Here is a simplified version of the code used to control the PWM.
clk_reg->ctrl = BCM_PASSWD | CLK_CTL_SRC(CLK_CTL_SRC_PLLD); // Clock source
clk_reg->div = BCM_PASSWD | CLK_DIV_DIVI(5); // Divide by 5, 100 Mhz now
clk_reg->ctrl |= (BCM_PASSWD | CLK_CTL_ENAB); // Enable the clock
pwm_reg->range1 = 100 * 1; // Sending for 100 cycles
pwm_reg->dma_cfg = PWM_DMAC_ENAB; // Enable PWM DMA
pwm_reg->ctrl = PWM_CTL_CLRF1; // Clear PWM FIFO
pwm_reg->ctrl = PWM_CTL_USEF1 | PWM_CTL_MODE1 | PWM_CTL_PWEN1; // Enable PWM
Configuring the "delay" control block is roughly the same as a normal block, except for the following fields:
cb->tx_info = DMA_NO_WIDE_BURSTS | DMA_WAIT_RESP | DMA_DEST_DREQ | DMA_PERIPHERAL_MAPPING(5); // Tell DMA to use DREQ
cb->src = ith_cb_bus_addr(0); // Dummy data
cb->dest = PERI_BUS_BASE + PWM_BASE + PWM_FIFO * 4; // Send to PWM FIFO
The complete code with paced DMA accesses can be found in dma-paced.c.
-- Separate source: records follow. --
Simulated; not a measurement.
{"material": "amorphous Sn₀.₇Si₀.₃O₂ on GaN", "family": "amorphous insulators on GaN and silicon carbide", "design": {"channel": "GaN", "host": "Sn", "guest": "Si", "share": 0.3, "nitrogen": 0}, "what": "one periodic stack of amorphous Sn₀.₇Si₀.₃O₂ and GaN(0001), with two interfaces", "formula": "Ga120Sn28H18N120O89Si12", "method": "Quenched from the melt with the learned potential PET-MAD, and partly relaxed in r²SCAN with the channel's inner planes held. The barriers use this stack's line-up, HSE06 edges for the channel, and dielectric-dependent PBE0 edges for the vibrating glass. The channel is two mirrored halves, whose backs are capped with hydrogen and face each other across a gap.", "check_against_measurements": {"summary": "Barriers for holes were compared with 18 photoemission values from three groups, mostly of simple oxides on GaN. A change of insulator within one group's values was 0.63 eV off, against 1.03 eV for predicting no change, but among the metal oxides alone it was hardly better than predicting no change. Barriers for electrons failed the same check (1.6 eV off, no better than no change), and oxynitrides, the interface's own dipole and the other properties are unchecked.", "properties": {"barrier for holes": {"bar": "missed, with an error in a change of 0.63 eV, where 0.5 was allowed and predicting no change gives 1.03", "least_change_taken_as_resolved": "0.65 eV"}}, "failed": {"barrier for electrons": "an error in a change of 1.63 eV, against a bar of 0.50 and 1.60 for predicting no change"}}, "known_limit": "Against 12 measured cases on GaN and SiC, ten of this method's conduction edges were within about 0.8 eV, as often high as low. MgO's was about 3 eV too low, and that of an oxide of Al and Ti 1.5 eV too high. So a change in the barrier for electrons between insulators was no better than predicting none.", "caveats": ["By our own rule, a cell is partly crystallised if its cations' strongest Bragg peak is over half a perfect crystal's. Glassy ones have 0.15 to 0.4 of it, and some lie between.", "The hybrid's gaps of these glasses can miss those of real films by about 2 eV either way. Silica's is 9.9 eV against a measured 8.9 (Afanas'ev and Stesmans, 2000), and MgO's barriers on GaN are 2.3 eV for holes and 0.1 for electrons, against a measured 1.2 and 2.8 (Supardan and colleagues, 2019)."], "quench_ps": 13.8, "partly_crystallised": false, "strongest_bragg_peak_of_the_cations": 0.172, "barriers_ev": {"electrons": -0.769, "holes": 2.015}, "r2scan_gap_at_one_k_point_ev": 0.796, "largest_force_left_ev_angstrom": 0.065, "structure_from_learned_potential": {"lattice_angstrom": [[9.567, 5.524, 0.0], [-9.567, 5.524, 0.0], [0.0, 0.0, 47.954]], "sites_fractional": [["Ga", 0.0003, 0.5004, 0.581], ["Ga", 0.1664, 0.828, 0.5862], ["Ga", 0.0043, 0.0014, 0.5849], ["Ga", 0.1714, 0.3377, 0.5834], ["Ga", 0.3375, 0.6661, 0.5854], ["Ga", 0.3363, 0.1676, 0.5842], ["Ga", 0.5011, 0.5025, 0.5857], ["Ga", 0.6705, 0.8401, 0.5883], ["Ga", 0.4986, 0.9978, 0.5889], ["Ga", 0.6649, 0.3326, 0.5871], ["Ga", 0.834, 0.6649, 0.5855], ["Ga", 0.8368, 0.1698, 0.5859], ["N", 0.1704, 0.666, 0.5708], ["N", 0.3321, 0.9972, 0.5728], ["N", 0.1691, 0.1682, 0.5715], ["N", 0.3368, 0.5015, 0.5705], ["N", 0.5046, 0.8363, 0.5726], ["N", 0.501, 0.3344, 0.5713], ["N", 0.6709, 0.6735, 0.5732], ["N", 0.8375, 0.0035, 0.5727], ["N", 0.6668, 0.1641, 0.5737], ["N", 0.8305, 0.4967, 0.5708], ["N", 0.002, 0.8337, 0.572], ["N", 0.9998, 0.3326, 0.5704], ["Ga", 0.1682, 0.6674, 0.5306], ["Ga", 0.3336, 0.9991, 0.5319], ["Ga", 0.1671, 0.1667, 0.531], ["Ga", 0.3344, 0.5008, 0.5308], ["Ga", 0.5013, 0.8344, 0.5321], ["Ga", 0.5005, 0.3339, 0.5313], ["Ga", 0.6672, 0.6683, 0.5321], ["Ga", 0.8332, 0.0, 0.5317], ["Ga", 0.6662, 0.166, 0.5324], ["Ga", 0.8316, 0.499, 0.5307], ["Ga", 0.0004, 0.8331, 0.5314], ["Ga", 0.9994, 0.3324, 0.5304], ["N", 0.0, 0.5, 0.5176], ["N", 0.1667, 0.8333, 0.5176], ["N", 0.0, 0.0, 0.5176], ["N", 0.1667, 0.3333, 0.5176], ["N", 0.3333, 0.6667, 0.5176], ["N", 0.3333, 0.1667, 0.5176], ["N", 0.5, 0.5, 0.5176], ["N", 0.6667, 0.8333, 0.5176], ["N", 0.5, 0.0, 0.5176], ["N", 0.6667, 0.3333, 0.5176], ["N", 0.8333, 0.6667, 0.5176], ["N", 0.8333, 0.1667, 0.5176], ["Ga", 0.0, 0.5, 0.4768], ["Ga", 0.1667, 0.8333, 0.4768], ["Ga", 0.0, 0.0, 0.4768], ["Ga", 0.1667, 0.3333, 0.4768], ["Ga", 0.3333, 0.6667, 0.4768], ["Ga", 0.3333, 0.1667, 0.4768], ["Ga", 0.5, 0.5, 0.4768], ["Ga", 0.6667, 0.8333, 0.4768], ["Ga", 0.5, 0.0, 0.4768], ["Ga", 0.6667, 0.3333, 0.4768], ["Ga", 0.8333, 0.6667, 0.4768], ["Ga", 0.8333, 0.1667, 0.4768], ["N", 0.1667, 0.6667, 0.4634], ["N", 0.3333, 1.0, 0.4634], ["N", 0.1667, 0.1667, 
33.016], ["Rh", 2.261, 3.528, 33.017], ["Rh", 3.614, 1.194, 33.02], ["Rh", -1.759, 5.84, 33.029], ["Rh", -0.41, 3.559, 33.029], ["Rh", 0.942, 1.233, 33.026], ["Rh", 3.61, 5.834, 33.017], ["Rh", 4.915, 3.509, 33.031], ["Rh", 6.304, 1.203, 33.026], ["Rh", -0.402, 6.617, 35.227], ["Rh", 0.931, 4.295, 35.226], ["Rh", 2.264, 1.982, 35.226], ["Rh", -3.071, 6.609, 35.228], ["Rh", -1.732, 4.298, 35.236], ["Rh", -0.407, 1.979, 35.233], ["Rh", 2.266, 6.615, 35.226], ["Rh", 3.608, 4.299, 35.226], ["Rh", 4.935, 1.989, 35.235]]}, "run_times": ["r²SCAN relaxation of a bulk crystal, in our DFT code, 2 runs (1 to 2 atoms): 5 to 6 s each on 8 vCPUs (AMD EPYC).", "r²SCAN relaxation of the bulk crystals on their common plane lattice, in our DFT code (2 atoms): 29 s on 8 vCPUs (AMD EPYC).", "search for the stack's forms with the learned potentials PET-MAD-XS and PET-MAD, 2 runs (167 atoms): 827 to 1,023 s each on 16 vCPUs (AMD EPYC, Intel Xeon).", "r²SCAN relaxation of the stack, in our DFT code, 5 runs (166 to 167 atoms): 28 to 82 s each on one H200.", "r²SCAN single point of a strained bulk crystal, in our DFT code (1 atoms): 20 s on 8 vCPUs (AMD EPYC).", "r²SCAN single point, in our DFT code, 4 runs (45 to 167 atoms): 56 to 224 s each on one H200.", "r²SCAN relaxation of one of the parted halves, in our DFT code, 2 runs (45 to 122 atoms): 12 to 27 s each on one H200.", "PBEsol relaxation of a bulk crystal, in our DFT code (1 atoms): 5 s on 8 vCPUs (AMD EPYC).", "PBEsol single point, in our DFT code, 3 runs (45 to 167 atoms): 13 to 38 s each on one H200.", "RPBE relaxation of a bulk crystal, in our DFT code (1 atoms): 5 s on 8 vCPUs (AMD EPYC).", "RPBE single point, in our DFT code, 3 runs (45 to 167 atoms): 19 to 69 s each on one H200.", "r²SCAN transmission in our DFT code, 2 runs (257 atoms): 119 to 123 s each on one H200.", "PBEsol transmission in our DFT code (257 atoms): 110 s on one H200.", "LAK transmission in our DFT code (257 atoms): 139 s on one H200."]}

"Sc", "Sc", "Sc", "Si", "Si", "Si", "Si", "Si", "Si", "Sc", "Sc", "Si", "Si", "Ni", "Ni", "Sc", "Sc", "Ni", "Ni", "Ni", "Ni", "Sc", "Sc", "Ni", "Ni", "Sc", "Sc", "Si", "Si", "Si", "Si", "Si", "Si", "Si", "Si", "Sc", "Sc", "Ni", "Ni", "Sc", "Sc", "Ni", "Ni", "Ni", "Ni", "Sc", "Sc", "Ni", "Ni", "Sc", "Sc", "Si", "Si", "Si", "Si", "Si", "Si", "Si", "Si", "Sc", "Sc", "Ni", "Ni", "Sc", "Sc", "Ni", "Ni", "Ni", "Ni", "Sc", "Sc", "Ni", "Ni", "Sc", "Sc", "Si", "Si", "Si", "Si", "Si", "Si"], "cartesian_positions_angstrom": [[5.774, 2.172, -16.128], [1.925, 2.175, -16.102], [1.925, 8.356, -15.985], [5.773, 8.346, -15.978], [1.927, 11.363, -15.399], [5.772, 11.361, -15.385], [5.772, 5.022, -15.234], [1.926, 4.959, -15.225], [5.774, 0.063, -14.957], [7.695, 2.608, -14.931], [3.85, 2.61, -14.933], [1.926, 0.024, -14.786], [0.029, 13.247, -14.358], [3.823, 13.248, -14.357], [0.053, 6.631, -14.016], [3.799, 6.632, -14.017], [7.681, 0.529, -13.797], [3.865, 0.53, -13.799], [3.894, 9.727, -13.59], [7.651, 9.727, -13.589], [3.868, 4.337, -13.497], [7.677, 4.336, -13.497], [5.772, 7.592, -13.345], [1.926, 7.77, -13.292], [5.772, 11.731, -13.093], [1.926, 11.676, -13.091], [5.772, 2.389, -13.027], [1.927, 2.39, -12.975], [1.926, 5.449, -11.942], [7.629, 7.509, -11.788], [3.916, 7.508, -11.788], [3.856, 11.66, -11.644], [7.689, 11.66, -11.644], [7.018, 15.419, -11.561], [4.525, 15.419, -11.561], [4.095, 3.804, -11.27], [7.45, 3.804, -11.27], [7.685, 9.553, -10.434], [3.858, 9.553, -10.434], [3.9, 13.529, -10.237], [7.642, 13.529, -10.237], [3.933, 5.812, -10.091], [7.611, 5.812, -10.091], [3.901, 1.805, -10.109], [7.641, 1.805, -10.109], [1.925, 9.602, -9.037], [5.771, 9.609, -9.014], [1.925, 13.519, -8.922], [1.924, 1.849, -8.823], [1.925, 5.793, -8.813], [5.771, 13.442, -8.815], [5.772, 5.842, -8.675], [5.77, 1.915, -8.702], [1.924, 11.529, -7.608], [1.924, 3.823, -7.509], [1.924, 7.758, -7.53], [5.771, 11.486, -7.533], [1.924, 15.353, -7.446], [5.771, 7.81, -7.461], [5.771, 15.35, -7.423], [5.77, 3.857, -7.405], [3.833, 11.526, -6.17], [3.843, -0.01, -6.095], [3.824, 3.849, -6.105], [3.832, 7.716, -6.128], [0.015, 11.526, -6.17], [0.005, -0.01, -6.095], [0.024, 3.849, -6.105], [0.016, 7.716, -6.128], [3.846, 13.462, -4.76], [3.846, 1.923, -4.76], [3.846, 5.77, -4.76], [3.846, 9.616, -4.76], [0.0, 13.462, -4.76], [0.0, 1.923, -4.76], [0.0, 5.77, -4.76], [0.0, 9.616, -4.76], [5.77, 9.616, -3.4], [5.77, 13.462, -3.4], [5.77, 1.923, -3.4], [5.77, 5.77, -3.4], [1.923, 9.616, -3.4], [1.923, 13.462, -3.4], [1.923, 1.923, -3.4], [1.923, 5.77, -3.4], [5.77, 11.539, -2.04], [5.77, 15.386, -2.04], [5.77, 3.846, -2.04], [5.77, 7.693, -2.04], [1.923, 11.539, -2.04], [1.923, 15.386, -2.04], [1.923, 3.846, -2.04], [1.923, 7.693, -2.04], [0.0, 7.693, -0.68], [0.0, 11.539, -0.68], [0.0, 0.0, -0.68], [0.0, 3.846, -0.68], [3.846, 7.693, -0.68], [3.846, 11.539, -0.68], [3.846, 0.0, -0.68], [3.846, 3.846, -0.68], [0.0, 9.616, 0.68],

You can make dma-paced
and run the program:
$ sudo ./dma-paced
Init: 40 cbs, 20 ticks
DMA 0: 2855359907
DMA 1: 2855359908
DMA 2: 2855359909
DMA 3: 2855359910
DMA 4: 2855359911
DMA 5: 2855359912
DMA 6: 2855359913
DMA 7: 2855359914
DMA 8: 2855359915
DMA 9: 2855359916
DMA 10: 2855359917
DMA 11: 2855359898
DMA 12: 2855359899
DMA 13: 2855359900
DMA 14: 2855359901
DMA 15: 2855359902
DMA 16: 2855359903
DMA 17: 2855359904
DMA 18: 2855359905
DMA 19: 2855359906
We could see that the DMA accesses are done precisely once a microsecond, cool!
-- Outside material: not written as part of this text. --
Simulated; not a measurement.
{"subject": "In₂O₃ with H on 2.08% of the O sites (9.5×10²⁰ cm⁻³)", "series": ["Dopants on 2.08% of the O sites of In₂O₃ (9.5×10²⁰ cm⁻³)", "H on O in In₂O₃"], "host": {"name": "In₂O₃", "space_group": "Ia-3", "conventional_vectors_ang": {"a": [0.0, 0.0, -10.157], "b": [0.0, 10.157, 0.0], "c": [10.157, 0.0, 0.0]}, "about": "Its lattice was relaxed beforehand in our DFT code, with r²SCAN.", "conduction_edge_at": "Γ", "valence_edge_at": "0.19 of the way from Γ to H"}, "cell": {"about": "One neutral dopant in a periodic cell with the undoped lattice, so the dopants form an ordered array, all of them substitutional, with no pairs, clusters or compensating defects. It doesn't show whether so much can be dissolved, or how much of it would be active in a real sample. In particular, one neutral dopant can't form a negative DX centre by taking another's electron.", "formula": "In32O47H", "nearest_dopants_apart_ang": 10.2, "vectors_ang": [[10.157, 0.0, 0.0], [0.0, 10.157, 0.0], [0.0, 0.0, 10.157]]}, "structure": {"method": "r²SCAN in VASP 6.6.1 (our patched build), on a k-mesh of 3×3×3, through Γ, with our own optimiser. PBEsol first relaxed 6 starts with no symmetry in a cell of 80 atoms: the dopant on its site, with its neighbours moved out or in, with a bond broken in either of two ways, and shaken. r²SCAN then relaxed the lowest few there, each with the symmetry that it nearly had, and the best once more with no symmetry and a bond stretched. A form with less symmetry is taken only if it's lower by about 0.03 eV. In r²SCAN, a dopant whose valence differs from the replaced atom's began with a moment, and lost it unless one is given. A hybrid's own relaxation, which wasn't run, might trap a carrier that this leaves free.", "site": "O site, beside 4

Now that we're able to do our DMA accesses at a fixed sampling rate, we could do something more useful than checking the system timer. In this final example, I present a demo that uses literally the same DMA technique introduced in last section to watch the levels of GPIO 0-27 with a sample rate of 1 us and on detected level change, report the new GPIO levels as well as when (in us) the level change took place. The code can be found at dma-demo.c.
A main loop wakes up every 5 ms to process those GPIO levels that has been recently sampled into the ring buffer. In case the process would be switched out by the Linux scheduler for a long time, I allocated a huge buffer that could store samples in the last 100 ms. The ring buffer is accessed in a straightforward way:
// `old_idx` is the index of the latest `level` record we have processed
// `cur_idx` is the index of the latest `level` record the DMA engine have sampled
while (1)
{
cur_idx = get_cur_level_idx(); // We can caluculate the current level record index by current DMA CB index
while (old_idx != cur_idx)
{
uint32_t level = *ith_level_virt_addr(old_idx) & ~0xF0000000; // Only GPIO 0-27
if (level != cur_level)
{
printf("Level change @%u: %08X\n", cur_time, level);
cur_level = level;
}
cur_time += CLK_MICROS; // It will wrap around itself
old_idx = (old_idx + 1) % LEVEL_CNT; // LEVEL_CNT is total num of samples in the buffer
}
usleep(SLEEP_TIME_MILLIS * 1000); // SLEEP_TIME_MILLIS is 5, but could be smaller
}
I noticed that the cumulative error of PWM-generated delays in one second could be more than ten microseconds. So I inserted one timestamp, after every 50 accesses to the GPLEV0
register to correct this error.
Now compile this code with make dma-demo
and run with sudo ./dma-demo
, then if you have pigpio installed, open another terminal and try toggling one of the GPIOs:
>>> import pigpio
>>> pi = pigpio.pi()
>>> pi.write(4, 1)
>>> pi.write(4, 0)
You could see that the level changes are detected immediately as you type in the python commands! Also check htop
and on my machine, the CPU usage of our demo program is just as low as around 20%. With a lower sample rate like 5 us, the CPU usage is almost negligible.
As is mentioned at beginning of this article, there are lots of great code examples that use DMA. pigpio is the one that use most, and it provides DMA memory allocation implementaions using both pagemap
and mailbox, as well as DMA delay implementations with both PCM and PWM. I haven't used ServoBlaster before, but it is probably the first to use PWM to generate accurate DMA delay, and this stackoverflow post may help you understand its code. Wallacoloo's example (a bit outdated) and hezller's demo are also great references. The ideas in this article is largely based on the above resources and explained according to my own understanding.